■ **PROMPT**
In the listing that follows, locate the line containing "CuNbO3 in No." and the line containing "elastic Debye temperature θD: 160.0 K". Retype exactly those two lines and every line between them, and nothing more.

■ **PROVIDED DATA**

HSE06+SOC run on monoclinic Cu2SiSe3 (#9) finished: 900 K intrinsic carrier concentration = 8.4e+15 per cm³
r²SCAN+rVV10 run on In4AsP3 (Amm2) finished: P a-axis RMS displacement at 298 K = 0.095 Å, √⟨u_b²⟩ of P at 298 K = 0.098 Å, √⟨u_c²⟩ of P at 298 K = 0.096 Å
r²SCAN run on monoclinic Na3Sc(BO3)2 (#14) finished: cell volume per atom = 11.0 A^3/atom; vs experimental value: volume 11.13 Å³/atom (153 K, diffraction)
HSE06+SOC run on orthorhombic Ba2SiS4 (#62), mobile holes (h⁺) finished: thermopower at 600 K for a doping level of 1e+18 cm⁻³ = 740 μV/K, thermopower at 600 K for a doping level of 1e+19 cm⁻³ = 542 μV/K, thermopower at 600 K for a doping level of 1e+20 cm⁻³ = 344 μV/K, thermopower at 600 K for a doping level of 1e+21 cm⁻³ = 148 μV/K
r²SCAN run on rhombohedral CaGa2O(BO3)2 (#155) finished: maximum electronic contribution to the Pockels coefficient = 1.07 pm/V
r²SCAN run on orthorhombic La2Ti2O7 (#36) finished: position of the strongest Raman peak = 225 1/cm, percent of the area under the Raman spectrum due to the strongest band = 11, differential Raman cross section per unit volume of the strongest line = 360 ×10⁻⁹ per cm per sr, total Raman efficiency S_tot = 3400 ×10⁻⁹ per cm per sr, mean optical dielectric constant = 5.15
r²SCAN run on orthorhombic RbLiO (#62) finished: highest phonon frequency ω_max = 696 1/cm, mean vibrational frequency = 280 1/cm, Debye temperature θ_D from the average phonon frequency = 537 K, width of the widest forbidden frequency range between phonon bands = 0 1/cm, zero-point vibrational energy = 52.1 meV atom⁻¹, specific heat c_v at 298 K = 0.570 kJ/(kg K)
r²SCAN+rVV10 run on BaIn2Te4 (Cccm) finished: percent expansion of the a axis for 1% volume expansion = 0.22, per cent change in b-axis length for a unit-cell volume change of 1 per cent = 0.38, linear strain along c (%) per 1% increase in volume = 0.40
r²SCAN+SOC run on orthorhombic Ta3O7F (#65), mobile holes (h⁺) finished: thermopower at 900 K for a doping level of 1e+18 cm⁻³ = 804 μV/K, thermopower at 900 K for a doping level of 1e+19 cm⁻³ = 606 μV/K, thermopower at 900 K for a doping level of 1e+20 cm⁻³ = 408 μV/K, thermopower at 900 K for a doping level of 1e+21 cm⁻³ = 213 μV/K
PBEsol+SOC run on tetragonal ZrAgSn2 (#129) finished: resistivity at 300 K with current parallel to a = 26 μΩ cm, c-axis resistivity at 300 K = 41 μΩ cm
r²SCAN+SOC run on tetragonal LaBiOS2 (#129), mobile holes (h⁺) (remark: The undoped crystal's own electrons and holes change the coefficient by 10 μV/K or more up to 10¹⁸ per cm³ at 600 K and up to 10¹⁹ at 900 K, and the second set's often at heavier doping and lower temperature too. Those values, of which some even have their sign reversed, hang on the gap, and on giving electrons and holes the same relaxation time. r2SCAN usually makes a gap too narrow. HSE06 gives these bands a gap of 0.68 eV) finished: thermopower at 600 K for a doping level of 1e+18 cm⁻³ = 175 μV/K, thermopower at 600 K for a doping level of 1e+19 cm⁻³ = 356 μV/K, thermopower at 600 K for a doping level of 1e+20 cm⁻³ = 172 μV/K, thermopower at 600 K for a doping level of 1e+21 cm⁻³ = 65 μV/K
r²SCAN+rVV10 and r²SCAN run on hexagonal NaSnN (#186) finished: largest thickness-shear coupling k² = 7.6 %, highest e_31,f under substrate clamping = 0.47 C/m2, maximum thin-film energy harvesting figure of merit = 1.9 GPa
r²SCAN+SOC run on monoclinic K3BaCu7S6 (#12) (remark: The undoped crystal's own electrons and holes change the coefficient by 10 μV/K or more up to 10¹⁸ per cm³ at 300 K, up to 10¹⁹ at 600 K and up to 10²⁰ at 900 K, and the second set's often at heavier doping and lower temperature too. Those values, of which some even have their sign reversed, hang on the gap, and on giving electrons and holes the same relaxation time. r2SCAN usually makes a gap too narrow. HSE06 gives these bands a gap of 1.12 eV) finished: Seebeck coefficient at zero doping and 300 K with 1/τ(E) ∝ DOS(E) = -341 μV/K, Seebeck coefficient at zero doping and 600 K with 1/τ(E) ∝ DOS(E) = -271 μV/K, Seebeck coefficient at zero doping and 900 K with 1/τ(E) ∝ DOS(E) = -221 μV/K
r²SCAN run on zircon-type CaCrO4, calculated at 300 K finished: 50% thermal conductivity accumulation frequency = 75 1/cm, 90% thermal conductivity accumulation frequency = 183 1/cm
r²SCAN run on hexagonal Y3CuSiSe7 (#173) (remark: signs depend on the cell's orientation) finished: r13^el = -0.14 pm/V, r33^el = -0.61 pm/V, r51^el = -0.14 pm/V, r41^el = 0.00 pm/V
r²SCAN+rVV10 run on monoclinic ScInS3 (#11) finished: highest phonon frequency ω_max = 416 1/cm, highest Γ-point LO phonon wavenumber = 416 1/cm, mean vibrational frequency = 206 1/cm, Debye temperature θ_D from the average phonon frequency = 395 K, width of the widest forbidden frequency range between phonon bands = 0 1/cm, zero-point vibrational energy = 38.3 meV atom⁻¹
Calculated properties

Compound & Symmetry & System & Method & Remark & Result \\
\hline
gas-phase dissociative electron attachment e⁻ + Mo(MeCp)(CO)(NO) → Mo(MeCp)(CO) + NO⁻ & - & - & B2GP-PLYP-D3(BJ)//ωB97X-D3(BJ) & not checked against measurements; a ground state's spin is unsure; spin-contaminated & thermodynamic threshold energy at 0 K 3.87 eV \\
Ag at the Σ19 (331)[1-10] symmetric tilt grain boundary in fcc Cu & - & substituting for Cu, 0.9 solute atoms per nm² & PBEsol + Landauer transport & the same calculation in r2SCAN missed its lab check on pure metals' clean boundaries; may not be converged & ΔRA relative to the clean boundary 0.014 fΩ m²; ASR (area-specific resistance) 0.266 fΩ m²; average reflection probability R 23.5 %; Landauer G/A 0.8850 ×10¹⁵ S/m² \\
a-InGaZnO4 at a low density of 4.75 g/cm³ & - & Zn atom (with a share of the trapped electrons; neighbours O at 1.85 and 2.05 Å; nearest metal In at 2.53 Å; 2.18 Å from the defect) at an O vacancy (charge 0; the missing O was bonded to 1 In and 2 Zn; nearest metals In at 2.0 Å, Zn at 2.2 Å, Zn at 2.6 Å, Ga at 3.1 Å and Ga at 3.3 Å) & DFT (r2SCAN) & such values missed their lab check; a learned potential made the glass; includes a lasting rearrangement of the glass; the sign means little, as η is near 1 & ⁶⁷Zn quadrupole coupling C_Q (eQV_zz/h) 46.3 MHz; electric-field-gradient (EFG) asymmetry η 0.86 \\
isolated Mo adatom on Ta(110) whose top layer contains Ni at a fraction of 1/4 & - & - & DFT-PBEsol & the added element's arrangement is assumed & minimum adatom–Ta distance at the TS of the lowest-barrier hop 2.36 Å; adatom height at the transition state of the easiest hop, relative to the clean surface's outermost atom 1.79 Å; q_Bader at the saddle point of the easiest hop -0.30 e; unsigned Hirshfeld spin moment of the adatom in the transition state for the easiest hop 0.00 μB \\
In-Ga-Zn oxide (amorphous, 5:1:3 metal atomic ratio) & - & O atom (bonded to 2 In and 2 Zn; 3.14 Å from the defect) at an O vacancy (charge 0; the missing O was bonded to 1 Ga and 2 Zn; nearest metals Ga at 1.6 Å, Zn at 1.7 Å, Zn at 1.7 Å, Zn at 3.0 Å and Zn at 3.2 Å) & DFT (r2SCAN) & not checked against measurements; a learned potential made the glass; with the core hole its sign may differ & initial-state oxygen 1s core-electron binding energy minus its mean value in the film without defects 0.35 eV; defect-induced initial-state shift in the O 1s binding energy of the same atom 0.01 eV \\
MoSi2 & - & step along [001] on the (110) surface, C11b structure, unreconstructed, one layer high, from the vicinal (310) surface with terraces 4.5 Å wide & LDA on rescaled PBEsol geometries & such dipoles came out smaller than the few measured ones & step dipole per period along the edge (positive values lower the work function) -0.371 D \\
Ca2Cu2Ga & Immm & r2SCAN-optimized geometry with lattice parameters a < b < c & LAK & - & ballistic conductance per unit area across the (001) plane 0.223 ×10¹⁵ S/m²; ballistic conductance per unit area across the (100) plane 0.554 ×10¹⁵ S/m²; ballistic conductance per unit area across the (010) plane 0.441 ×10¹⁵ S/m²; ballistic conductance per unit area across the (110) plane 0.563 ×10¹⁵ S/m²; ballistic conductance per unit area across the (101) plane 0.530 ×10¹⁵ S/m²; ballistic conductance per unit area across the (011) plane 0.395 ×10¹⁵ S/m² \\
gas-phase dissociative electron attachment e⁻ + Et2S2 → CH3CHSSCH2CH3 + H⁻ & - & parent molecule: diethyl disulfide & B2GP-PLYP-D3(BJ)//ωB97X-D3(BJ) & not checked against measurements & thermodynamic threshold energy at 0 K 3.40 eV \\
hydrogenated amorphous carbon (a-C:H, 36 at.% H, C96H54 cell) & - & one HF molecule, passing through the 21-membered carbon ring at one cell's bottleneck, centered 1.37 Å from the nearest atom of the glass before gas insertion, closest approach H to H 1.56 Å & r2SCAN on r2SCAN+rVV10 geometries & not checked against measurements; the glass is a bond-switching model & permeation energy barrier ΔE_perm (top of the easiest pathway through the glass, with the free gas as zero) 0.68 eV; migration energy E_m (deepest site to the peak of the lowest-barrier path across the glass) 1.15 eV \\
a-HfO2 (6.7 OH/nm²) & - & reaction O-[C3H7Cl2Si]* + Hf(NMe2)4 → O-Hf(NMe2)3* + [C3H7Cl2Si]NMe2* (Hf(NMe2)4 = tetrakis(dimethylamido)hafnium) at a full inhibitor layer of trichloro(propyl)silane (bound by Si(nPr)Cl3 + H* → SiC3H7Cl2* + HCl; 2.5 per nm²), A = 1.19 nm², P = 10 Pa & transition-state theory on rev-vdW-DF2//r2SCAN+rVV10 & not checked against measurements; one patch of a glass that a learned potential made; other bonds change too; with estimated vibrations & log10 of the net rate per site in s⁻¹ at 150 °C, ignoring competing reactions -30.8; log10 of the net rate per site in s⁻¹ at 250 °C, ignoring competing reactions -26.2; log10 of the net rate per site in s⁻¹ at 350 °C, ignoring competing reactions -23.3 \\
Cu* + Al(CH3)2ClI* → Cu(CH3)* + Al(CH3)ClI* on Al-terminated θ-CuAl2(001) & - & - & harmonic transition-state theory on r2SCAN+rVV10//rev-vdW-DF2 & the same calculation in rev-vdW-DF2 missed its lab check on barriers; the surface itself rearranges; the path may rise further; only an estimate, as no saddle converged & log10 of the forward reaction rate per site in s⁻¹ at unit coverages and 200 °C 7.0; log10 of the forward reaction rate per site in s⁻¹ at unit coverages and 300 °C 7.9; log10 of the forward reaction rate per site in s⁻¹ at unit coverages and 400 °C 8.5 \\
In-Ga-Zn oxide (amorphous, 2:1:3 metal atomic ratio) & - & O atom (bonded to 2 In and 1 Ga at 1.82 to 2.15 Å), undefected host, quenched structure no. 1 & LAK on r2SCAN geometries & such values missed their lab check; a learned potential made the glass & ¹⁷O NMR quadrupolar coupling parameter C_Q 5.29 MHz \\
Calculated properties

alpha-quartz SiO2 in P3221, +1% uniaxial strain along [11-20]
functional: PET-MAD-S 1.6 (machine-learned potential)
E(ε) − E(0): 0.315 meV per atom
uniaxial tensile stress (negative in compression): 0.784 GPa

SrBiFeMnO6 in No. 146, -4.5% strain applied along the [0001] axis
functional: PBE
volume: 11.8 A^3/atom

HfZr2In in Fm-3m
functional: PET-OMat-S (machine-learned potential)
softest optical mode frequency at q = 0 (negative if unstable): 102.2 cm-1

Al4PAs2Sb in No. 156
functional: PBEsol
remark: without LO-TO splitting
highest phonon wavenumber at q = 0 (without LO–TO splitting): 429 cm-1

3C-silicon carbide, +1.5% strain applied along the [110] axis
functional: Vashishta (force field)
E(ε) − E(0): 2.361 meV per atom
uniaxial tensile stress (negative in compression): 4.834 GPa

TaNbCo6 in P-6m2, -2.4% biaxial strain in the (0001) plane
functional: PBE
density of states within about 0.2 eV of the Fermi energy: 0.924 states/eV per atom

FeRhPtAl in No. 47
functional: r2SCAN+rVV10
density of states within about 0.2 eV of the Fermi energy: 0.608 states/eV per atom
average Fermi velocity: 3.325 10⁵ m/s
spin polarization around the Fermi energy: -72.76 %
largest single-site spin moment (m_max): 3.258 μB

Ge2SbGaTe5 in No. 156
functional: r2SCAN
remark: doubtful: it includes the strain energy of another functional's geometry
E_f: -0.07 eV per atom

TiMo in Pmm2
functional: PET-MAD-S 1.6 (machine-learned potential)
volume: 16.2 A^3/atom

TiWO5 in No. 26
functional: LDA
electron effective mass: 1.03 m_e

InGaO2, 2D sheet
functional: PBE
calculated Eg: 0.76 eV

GaB3N3As in No. 25
functional: HSE06@PBE
calculated minimum vertical band gap: 1.595 eV

BiSbS3, sheet
functional: HSE06
remark: doubtful
ionisation energy: 6.40 eV

AgIn in P2/m
functional: r2SCAN
density of states within about 0.4 eV of the Fermi energy: 0.303 states/eV per atom

CaCdZnS3 in No. 156
functional: PBE
E_f: -1.04 eV per atom

CuNbO3 in No. 167, -2% strain applied along the [11-20] axis
functional: PBE
unit-cell parameter a: 5.235 Å
c lattice constant: 14.45 Å
density: 6.042 g/cm³
average nearest-neighbor distance ⟨dNN⟩: 1.990 Å
minimum first-shell coordination distance d_min of O: 1.980 Å
longest center-to-vertex distance in the O coordination polyhedron: 2.023 Å

cadmium sulfide (CdS), 2D sheet
functional: PBEsol
remark: without LO-TO splitting
highest phonon wavenumber at q = 0 (without LO–TO splitting): 221 cm-1

Sn4Ge3 in C2/m
functional: PBE
volume: 25.5 A^3/atom

shandite-type Ni3Sn2S2, -1% (10-10) biaxial strain
functional: PBEsol
volume: 15.6 A^3/atom
expt.: unstrained Ni3Sn2S2 (R-3m): volume 16.25 Å³/atom (diffraction)

Sn2GeSiO8 in Cmmm
functional: rigid-ion Morse (force field)
softest optical mode frequency at q = 0 (negative if unstable): 54.39 cm-1

CoPtPdNi in No. 6, -1% (001) biaxial strain
functional: PBE
calculated Eg: 0.00 eV

ZrTiH2 in No. 47, +2% (010) biaxial strain
functional: PW91
calculated Eg: 0.00 eV

MoW3 in Fm-3m
functional: PBE
density of states within about 0.2 eV of the Fermi energy: 0.501 states/eV per atom
average Fermi velocity: 5.308 10⁵ m/s

ZnHgSeTe in No. 156
functional: PBE
remark: doubtful
c44: 14.27 GPa
Poisson's ratio from the Hill-averaged bulk and shear moduli: 0.342
polycrystalline P-wave velocity: 3.034 km s⁻¹
speed of sound (shear waves, polycrystal): 1.488 km s⁻¹
elastic Debye temperature θD: 160.0 K

GeSi7 in No. 6, -2.4% strain applied along the [001] axis
functional: Tersoff (force field)
volume: 20.1 A^3/atom

Cd2PF in No. 166, at 2.5 GPa
functional: PBEsol
calculated Eg: 0.00 eV

B4N3P in No. 8, strained +1.2% in shear between [010] and [100]
functional: GFN1-xTB (tight binding)
directionally averaged hole effective mass (harmonic mean): 0.545 m_e
E(ε) − E(0): 0.681 meV per atom
tangential stress: 2.447 GPa

cadmium metastannate (CdSnO3) in No. 155, at 5 GPa
functional: PBE+rVV10L+U
calculated minimum vertical band gap: 0.784 eV
expt.: CdSnO3 (Pnma) at ambient pressure: optical gap 3.0 eV (at an unstated temperature)

rutile WO2 in P42/mnm
functional: PBEsol
unit-cell parameter a: 4.955 Å
c lattice constant: 2.670 Å
density: 10.94 g/cm³
average nearest-neighbor distance ⟨dNN⟩: 1.964 Å
minimum first-shell coordination distance d_min of O: 1.964 Å
longest center-to-vertex distance in the O coordination polyhedron: 2.038 Å
expt.: WO2 (MoO2 type, monoclinic, P21/c): density 10.82 g/cm³ (X-ray)

indium monosulfide (InS) in No. 187, -1.5% (0001) biaxial strain
functional: PET-MAD-S 1.6+D3(BJ) (machine-learned potential)
softest optical mode frequency at q = 0 (negative if unstable): 20.89 cm-1

InBNSb in No. 160, +1.5% axial strain along [11-20] at fixed cross-section
functional: SevenNet-l3i5 (machine-learned potential)
E(ε) − E(0): 0.904 meV per atom
uniaxial tensile stress (negative in compression): 1.028 GPa

SbFeSe3 in No. 146, +0.8% strain applied along the [11-20] axis
functional: SevenNet-0 (machine-learned potential)
E(ε) − E(0): 0.233 meV per atom
uniaxial tensile stress (negative in compression): 0.435 GPa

■ **SOLUTION TO THIS PROBLEM**
CuNbO3 in No. 167, -2% strain applied along the [11-20] axis
functional: PBE
unit-cell parameter a: 5.235 Å
c lattice constant: 14.45 Å
density: 6.042 g/cm³
average nearest-neighbor distance ⟨dNN⟩: 1.990 Å
minimum first-shell coordination distance d_min of O: 1.980 Å
longest center-to-vertex distance in the O coordination polyhedron: 2.023 Å

cadmium sulfide (CdS), 2D sheet
functional: PBEsol
remark: without LO-TO splitting
highest phonon wavenumber at q = 0 (without LO–TO splitting): 221 cm-1

Sn4Ge3 in C2/m
functional: PBE
volume: 25.5 A^3/atom

shandite-type Ni3Sn2S2, -1% (10-10) biaxial strain
functional: PBEsol
volume: 15.6 A^3/atom
expt.: unstrained Ni3Sn2S2 (R-3m): volume 16.25 Å³/atom (diffraction)

Sn2GeSiO8 in Cmmm
functional: rigid-ion Morse (force field)
softest optical mode frequency at q = 0 (negative if unstable): 54.39 cm-1

CoPtPdNi in No. 6, -1% (001) biaxial strain
functional: PBE
calculated Eg: 0.00 eV

ZrTiH2 in No. 47, +2% (010) biaxial strain
functional: PW91
calculated Eg: 0.00 eV

MoW3 in Fm-3m
functional: PBE
density of states within about 0.2 eV of the Fermi energy: 0.501 states/eV per atom
average Fermi velocity: 5.308 10⁵ m/s

ZnHgSeTe in No. 156
functional: PBE
remark: doubtful
c44: 14.27 GPa
Poisson's ratio from the Hill-averaged bulk and shear moduli: 0.342
polycrystalline P-wave velocity: 3.034 km s⁻¹
speed of sound (shear waves, polycrystal): 1.488 km s⁻¹
elastic Debye temperature θD: 160.0 K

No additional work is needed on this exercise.